In the next step, the tar makers split a straight pine log and hollowed out both sides of the log. They positioned the log between the center of the circle and the outside, in a way that the end in the center was elevated higher. When the kiln was completed, the tar would run down the hollowed log into a hole dug outside the circle, where it was collected and put in barrels.
How the hollowed log didn’t burn, I don’t know. Later generations used metal piping.
The tar makers then filled the circle with split longleaf pinewood, piling it high and crowded tight.
After piling up the wood to a height of 12 or 14 feet, they laid “a parcel of small logs” over the top and then shoveled a thin layer of earth over those logs. They laid another layer of logs on the kiln, and then more earth, and so on, until they finished by encasing the whole construction with a thicker layer of earth.
Once the kiln was covered with dirt, the tar makers dug into it at 10 or 12 points and lit the wood on fire. The fire burned downwards, slowly smoldering and excreting tar for six or eight days.
In other historical sources, I have often read about the skill and artistry required of turpentine distillers, but Way’s account is the first I’ve seen that gives me a similar appreciation for the tar maker’s craft.
He wrote:
If it burns too fast they stop some of the holes, and if not fast enough they open others, all of which the tar-burner, from practice, is able to judge of. When it begins to run slow, if it is near where charcoal is wanted, they fill up all the holes, and watch it to prevent the fire breaking out any where till the whole is charred; the charcoal is worth two pence or three pence, British sterling, per bushel.
That is not very much, and in his article Way emphasized that tar burners did not grow rich from making charcoal or tar.
It will reasonably be supposed that tar burning in that country is but a bad trade, as it must be a good hand to make more than at the rate of a barrel a day…. the tar makers are in general very poor, except here and there one, that has an opportunity of making it near the water side.

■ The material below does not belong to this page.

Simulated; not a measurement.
{"formula": "C16H26Cl2N4O4Pt", "space_group": "P-1", "property": "effective masses", "method": {"name": "r²SCAN+rVV10 without spin–orbit coupling or phonons, as the bare bands' conductivity masses, averaged over each edge's carriers at 300 K", "program": "The DFT code and BoltzTraP2 26.3.1"}, "notes": ["A carrier's mass is the harmonic mean over directions.", "The distance to the next band is the least at one k-point, among the states within 0.1 eV of the edge.", "Spin–orbit coupling on its heavy atoms can change the masses markedly.", "Coordinates of k are in the reciprocal axes of the conventional cell."], "caution": "The crystal's structure or ground state is in some doubt; see the notes after the results.", "structure": {"cell": {"a": 7.626, "b": 8.04, "c": 9.47, "alpha": 65.75, "beta": 86.67, "gamma": 65.4}, "sites": [["N", "2i", 0.012, 0.2666, 0.9135], ["N", "2i", 0.2856, 0.8062, 0.0646], ["H", "2i", -0.0029, 0.3947, 0.4043], ["H", "2i", 0.0486, 0.3579, 0.1639], ["H", "2i", 0.1744, 0.1492, 0.4477], ["H", "2i", 0.2353, 0.5072, 0.4361], ["H", "2i", 0.2861, 0.1387, 0.9526], ["H", "2i", 0.2584, 0.2912, 0.6017], ["H", "2i", 0.2518, 0.7076, 0.6188], ["H", "2i", 0.3032, 0.2599, 0.2028], ["H", "2i", 0.3771, 0.4807, 0.882], ["H", "2i", 0.4172, 0.8312, 0.4137], ["H", "2i", 0.4448, 0.4921, 0.6156], ["H", "2i", 0.4526, 0.6742, 0.84], ["H", "2i", 0.4689, 0.8815, 0.565], ["Pt", "1a", 0, 0, 0], ["C", "2i", 0.1476, 0.3081, 0.3931], ["C", "2i", 0.1533, 0.5734, 0.1397], ["C", "2i", 0.1653, 0.366, 0.2182], ["C", "2i", 0.2823, 0.344, 0.479], ["C", "2i", 0.3241, 0.6132, 0.1278], ["C", "2i", 0.4105, 0.6226, 0.6407], ["C", "2i", 0.4723, 0.5463, 0.8156], ["C", "2i", 0.5014, 0.241, 0.4694], ["O", "2i", 0.1826, 0.2824, 0.9028], ["O", "2i", 0.4098, 0.8789, 0.0408], ["Cl", "2i", 0.0181, 0.0072, 0.7513]], "relaxed_in": "r²SCAN+rVV10", "starting_structure": "a measured one from the Crystallography Open Database"}, "values": {"electron_mass_mₑ": 4.1, "electron_masses_by_direction_mₑ": {"at 5° from c": 1.6, "at 19° from b": 16, "at 2° from the normal to the bc plane": 38}, "electron_density_of_states_mass_mₑ": 6.1, "effective_density_of_conduction_states_at_300_K_per_cm3": 3.8e+20, "conduction_bottom_at": "Γ", "distance_to_the_next_conduction_band_eV": 0.21, "hole_mass_mₑ": 3.6, "hole_masses_by_direction_mₑ": {"at 6° from a": 1.8, "at 24° from [1−10]": 4.2, "normal to the ab plane": 39}, "hole_density_of_states_mass_mₑ": 4.1, "effective_density_of_valence_states_at_300_K_per_cm3": 2.1e+20, "valence_top_at": "zone-boundary point k = (0, 0, 0.5)", "distance_to_the_next_valence_band_eV": 0.14}, "ground_state": {"method": "r²SCAN+rVV10", "program": "dft", "energy_above_hull_meV_per_atom": 294, "magnetic_order": "none"}, "notes_on_the_results": {"notes": ["The remaining notes are on the crystal's structure and ground state.", "In our tests on crystals of molecules, so narrow a gap in r²SCAN+rVV10 was typically 25 to 40% narrower than HSE06's."], "on_the_method": {"known_error": "We have no test on crystals of molecules or on bands as narrow as its electrons' and holes', whose masses depend strongly on the functional, and whose real carriers often hop as small polarons."}}, "run_times": {"this_property": ["r²SCAN+rVV10 single point with band energies, 5 runs (53 atoms, 3×3×3 k-mesh): from 23 s (bands at 263 k-points) to 75 s (bands at 296 k-points) on 16 vCPUs, summing to 4.0 min.", "BoltzTraP2, band interpolation and Boltzmann transport (53 atoms, 4 bands, 584 irreducible k-points): 5 s on 4 vCPUs (AMD EPYC).", "Together these used 64 vCPU-minutes."]}}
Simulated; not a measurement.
{"property": "nucleation of a metal on a surface: a small cluster, flat against heaped", "metal": "Re", "atoms": 3, "substrate": "bare α-Al₂O₃(0001)", "series": ["Re clusters on bare α-Al₂O₃(0001), by the number of atoms", "Clusters of 3 atoms on bare α-Al₂O₃(0001), by the metal", "Clusters of 3 Re atoms, by the substrate"], "slab": "The slab was cut from the bulk crystal, with 4 Al–O₃–Al layers, of which the lowest is held. Its back is bare and relaxed. Its cell has 140 atoms.", "method": "Plane-wave PAW DFT, with a dipole correction, a 2×2 k-mesh and 0.03 eV of Gaussian smearing, from which the energies are extrapolated to none. r²SCAN+rVV10 (cutoff 570 eV) chose the structures. PBEsol (510 eV) and rev-vdW-DF2 (510 eV) relaxed those again wherever they give a value, with no wider search. All are on r²SCAN+rVV10's lattice. In the DFT code each final energy had a search for lower electronic states with collinear spins, which doesn't try every magnetic order. There is no spin–orbit, zero-point or thermal term, and no vibrations were calculated. The free atom is in each method's lowest state, which needn't be the real atom's.", "search": "The learned potentials PET-MAD-S v1.6.0 and PET-OMat-S v1.0.0 (with D3) and a third one relaxed 370 random, grown and altered starts, and any that split or came within 4.3 Å of its periodic image was dropped. r²SCAN+rVV10 at 450 eV on a 1×1 k-mesh shifted off Γ began to relax 17 of their low structures, and went on with 6, of which 3 had the full settings. A potential also chose some of the relaxations' steps, but every structure here ends on DFT's own forces (at most 0.06 eV/Å, or 0.08 in the other relaxed methods).", "definitions": "A cluster is heaped if an atom sits on top of others, or stands over 1.2 Å above one and clearly further from the slab, so an upright one counts. Any other is called flat, and can be tilted, puckered or even three-dimensional. Either may be a saddle. One under which a bond of the slab has parted counts apart, as reacted. Reactions, alloying and defects weren't searched for. But for their difference, the energies are of the lower of flat and heaped, and a positive binding is a gain.", "known_errors": "This method missed our own marks against measurements. In r²SCAN+rVV10, dimers' binding on metals had a median error of 47% (0.09 eV; always guessing the measured median gives 34%), too strong in 6 of 14, with the right sign in 10 of 11 changes over 0.1 eV. Lone atoms' binding, nearly all on metals, had a median error of 26% (0.53 eV; always guessing the measured median gives 15%), too strong in 21 of 26, with the right sign in 48 of 62 changes over 0.1 eV. Whether the flat cluster of six is the lower gave the observed wetting in 50 of 59 pairs, and wrongly said 'wets' in 9 and 'does not wet' in 0, while guessing that metals alone are wetted gets 50. No nitride, silica or passivated face was among these. A search of twice the effort from another seed, on 25 random pairs of this sort, ended over 0.1 eV lower for 8 of 129 structures and as much higher for 1 (by at most 1.2 eV, or 11% of that one's binding against free atoms). It found 6 forms that the first hadn't, and missed 3. With a denser mesh (and a metal one layer thicker) or a wider sheet, the binding per atom of 12 clusters of four against free atoms moved by at most 0.09 eV (2%). Heaped less flat moved by at most 0.11 eV (10% of its mean size), but for one case whose new search missed the lowest heap, by 2.0 eV.", "doubts": ["Some of these results are doubtful; see the notes after them."], "energies_eV": {"heaped less flat, for the whole cluster (positive if flat is lower)": {"r²SCAN+rVV10": 0.35, "PBEsol": 0.14, "rev-vdW-DF2": 0.06}, "binding per atom, against lone adatoms": {"r²SCAN+rVV10": 2.43, "PBEsol": 3.32, "rev-vdW-DF2": 3.03}, "binding of the last atom, against a lone adatom": {"r²SCAN+rVV10": 3.41, "PBEsol": 4.53, "rev-vdW-DF2": 4.06}, "energy per atom over the bulk metal": {"r²SCAN+rVV10": 3.83, "PBEsol": 3.98, "rev-vdW-DF2": 3.74}, "binding per atom, against free atoms": {"r²SCAN+rVV10": 4.12, "PBEsol": 4.81, "rev-vdW-DF2": 4.34}}, "agreement_on_the_sign": {"heaped less flat, for the whole cluster (positive if flat is lower)": "all 3 methods agree", "binding per atom, against lone adatoms": "all 3 methods agree"}, "structures_in_r²SCAN+rVV10": {"surface_cell_ang": [[12.58, 0.0], [-6.29, 10.89]], "flat": {"shape": "planar", "raised_atoms": 0, "distances_between_neighbours_ang": [2.28, 2.28, 2.31], "each_atom's_nearest_in_the_slab_ang": ["O 2.11", "O 2.12", "O 2.11"], "heights_over_the_clean_slab's_highest_atom_but_H_ang": [1.83, 1.82, 1.82], "largest_move_of_a_slab_atom_but_H_ang": 0.46, "bader_charge_e": 0.0, "atoms'_Hirshfeld_moments_muB": [1.1, -0.9, 0.7], "moment_of_the_cell_muB": 1.0, "highest_filled_and_lowest_empty_level_on_the_mesh_from_the_vacuum_eV": [-5.0, -3.73], "binding_within_the_cluster_lifted_off_and_frozen_eV": 6.61, "binding_of_that_frozen_cluster_to_the_slab_eV": 5.77, "distance_to_its_periodic_image_ang": 10.5, "atoms_from_its_middle_ang": ["Re -0.54 -1.21 0.00", "Re 1.30 0.12 0.00", "Re -0.76 1.09 0.00"], "nearest_slab_atoms_ang": ["O -1.11 -1.14 -2.02", "O -0.40 1.53 -2.03", "O 1.55 -0.42 -2.03", "Al -2.70 -0.48 -1.38", "Al 0.96 2.58 -1.39", "Al 1.78 -2.13 -1.39", "O -2.93 1.11 -2.02", "O 2.45 1.98 -2.01", "O 0.51 -3.12 -2.01", "Al 0.01 -0.01 -2.99", "O -2.00 3.52 -1.93", "O -2.03 -3.52 -1.94", "O 4.07 -0.03 -1.94"]}, "heaped": {"shape": "planar", "raised_atoms": 1, "distances_between_neighbours_ang": [2.21, 2.23, 2.44], "each_atom's_nearest_in_the_slab_ang": ["O 2.07, O 2.16, O 2.20", "Al 3.13, O 3.44", "Al 2.68"], "heights_over_the_clean_slab's_highest_atom_but_H_ang": [1.36, 3.13, 3.01], "largest_move_of_a_slab_atom_but_H_ang": 0.55, "bader_charge_e": -0.04, "atoms'_Hirshfeld_moments_muB": [0.9, 0.0, 0.1], "moment_of_the_cell_muB": 1.0, "highest_filled_and_lowest_empty_level_on_the_mesh_from_the_vacuum_eV": [-4.28, -3.31], "binding_within_the_cluster_lifted_off_and_frozen_eV": 6.7, "binding_of_that_frozen_cluster_to_the_slab_eV": 5.33, "distance_to_its_periodic_image_ang": 10.7, "atoms_from_its_middle_ang": ["Re -0.19 0.75 -1.14", "Re 1.05 0.17 0.63", "Re -0.87 -0.92 0.51"], "nearest_slab_atoms_ang": ["O 0.98 0.34 -2.81", "O -0.62 2.24 -2.64", "O -1.50 -0.14 -2.68", "Al 2.28 1.34 -2.01", "Al -1.24 -1.81 -1.99", "Al -0.37 0.79 -4.05"]}}, "lone_adatom": {"binding_against_the_free_atom_eV": {"r²SCAN+rVV10": 1.7, "PBEsol": 1.48, "rev-vdW-DF2": 1.31}, "in_r²SCAN+rVV10": {"each_atom's_nearest_in_the_slab_ang": ["O 2.30, O 2.44, Al 2.59"], "heights_over_the_clean_slab's_highest_atom_but_H_ang": [1.81], "largest_move_of_a_slab_atom_but_H_ang": 0.43, "bader_charge_e": 0.05, "atoms'_Hirshfeld_moments_muB": [4.7], "moment_of_the_cell_muB": 5.0, "highest_filled_and_lowest_empty_level_on_the_mesh_from_the_vacuum_eV": [-4.76, -2.56]}}, "free_atom's_unpaired_electrons": {"r²SCAN+rVV10": 5.0, "PBEsol": 5.0, "rev-vdW-DF2": 5.0, "HSE06+D3(BJ)": 5.0}, "bulk_metal_cohesive_energy_eV": {"r²SCAN+rVV10": 7.96, "PBEsol": 8.79, "rev-vdW-DF2": 8.08}, "clean_slab_in_r²SCAN+rVV10": {"band_edges_from_the_vacuum_on_a_3x3_mesh_through_Gamma_eV": [-6.64, -1.28]}, "other_runs": "Those of the lone adatom, the clean slab and the other references are in this pair's record of two atoms, and each smaller cluster's in its own.", "notes_on_the_results": {"doubts": ["The program questioned the state or energy of the flat cluster of 2 in HSE06+D3(BJ) (dispersion_reference_change) and the heaped cluster of 2 in HSE06+D3(BJ) (dispersion_reference_change)."]}, "run_times": ["relaxations with a learned potential, and not DFT, 4 runs (143 atoms): 1 to 13 s each on one shared H100.", "search for a cluster's structures on the learned potential PET-MAD-S v1.6.0 (143 atoms): 709 s on 8 vCPUs (Intel Xeon).", "search for a cluster's structures on the learned potential PET-OMat-S v1.0.0 (143 atoms): 797 s on 8 vCPUs (Intel Xeon).", "r²SCAN+rVV10 points of a first look at a cluster, in the DFT code, 9 runs (143 atoms): 355 to 1,320 s each on 8 vCPUs (AMD EPYC 9755, Intel Xeon).", "r²SCAN+rVV10 points of a first look at a cluster (first steps chosen on PET-MAD-S v1.6.0, corrected to them), in the DFT code, 3 runs (143 atoms): 478 to 1,468 s each on 8 vCPUs (AMD EPYC, AMD EPYC 9755, Intel Xeon).", "r²SCAN+rVV10 points of a first look at a cluster (first steps chosen on PET-OMat-S v1.0.0, corrected to them), in the DFT code, 5 runs (143 atoms): 469 to 1,223 s each on 8 vCPUs (AMD EPYC 9755, Intel Xeon).", "r²SCAN+rVV10 points that relax a cluster (first steps chosen on PET-OMat-S v1.0.0, corrected to them), in the DFT code, 4 runs (143 atoms): 304 to 868 s each on 8 vCPUs (AMD EPYC 9755, Intel Xeon).", "r²SCAN+rVV10 points that relax a cluster, in the DFT code, 2 runs (143 atoms): 441 to 470 s each on 8 vCPUs (AMD EPYC 9755, Intel Xeon).", "r²SCAN+rVV10 points that relax a cluster, with the search for lower states (first steps chosen on PET-OMat-S v1.0.0, corrected to them), in the DFT code, 2 runs (143 atoms): 1,319 to 5,631 s each on 16 vCPUs (Intel Xeon).", "r²SCAN+rVV10 points that relax a cluster, with the search for lower states, in the DFT code (143 atoms): 1,718 s on 16 vCPUs (AMD EPYC 9755).", "PBEsol points that relax a cluster, with the search for lower states (first steps chosen on PET-OMat-S v1.0.0, corrected to them), in the DFT code (143 atoms): 467 s on 16 vCPUs (Intel Xeon).", "rev-vdW-DF2 points that relax a cluster, with the search for lower states (first steps chosen on PET-OMat-S v1.0.0, corrected to them), in the DFT code (143 atoms): 501 s on 16 vCPUs (AMD EPYC 9755).", "r²SCAN+rVV10 single points of a cluster lifted off its slab, with the search for lower states, in the DFT code, 2 runs (3 atoms): 291 to 427 s each on 8 vCPUs (AMD EPYC, AMD EPYC 9755).", "PBEsol points that relax a cluster, with the search for lower states, in the DFT code (143 atoms): 481 s on 16 vCPUs (AMD EPYC 9755).", "rev-vdW-DF2 points that relax a cluster, with the search for lower states, in the DFT code (143 atoms): 851 s on 16 vCPUs (AMD EPYC)."]}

By that last comment, Way meant that few tar burners had easy access to a creek or river and consequently had to spend a great deal of time transporting their barrels to a landing.
The Englishman concluded his discussion of North Carolina’s naval stores industry with the making of pitch, which is really just more refined tar. In Way’s day, pitch was widely used in shipbuilding for caulking and to waterproof the seams in barrels and kegs.
Way noted that the tar burners in North Carolina made pitch in one of two ways.
The first was by boiling the tar in a large kettle until it achieved the desired viscosity.
The other, rather more spectacular way was to dig another hole in the ground and line the hole with brick. They then poured tar into the hole and ignited it, allowing the tar to burn until it reached the right thickness. When it did, they covered the tar with earth to put out the fire.
To me Way’s account brings tar burning to life in a way that I had never seen before. And that is no small thing: turpentine and tar making were eastern North Carolina’s lifeblood for much of the 18th and early 19th centuries, much like tobacco and cotton would become later.
Across a vast territory, the land was mostly pine forest and those forests were full of boxed trees, tar kilns and tar burners, free and slave alike.
You can still find traces of tar making’s history when you explore eastern N.C. You can see them in dozens of old places names like Tar Landing, Pitch Kettle Creek, Tarkiln Neck, Tarboro and the Tar River.
You can find them, too, in the remnants of old tar kilns. They may not always recognize them, but every serious hiker, hunter and birdwatcher has seen them when they’re in the relatively upland parts of coastal N.C.’s forests.
Archaeologists have identified the remnants of more than 100 tar kilns just in the Croatan National Forest, south of New Bern.
Like Holles Bull Way’s words in 1792, those place names and old kilns remind us how important tar making was here and what the life of a tar burner and pitch maker was like in those long-ago days.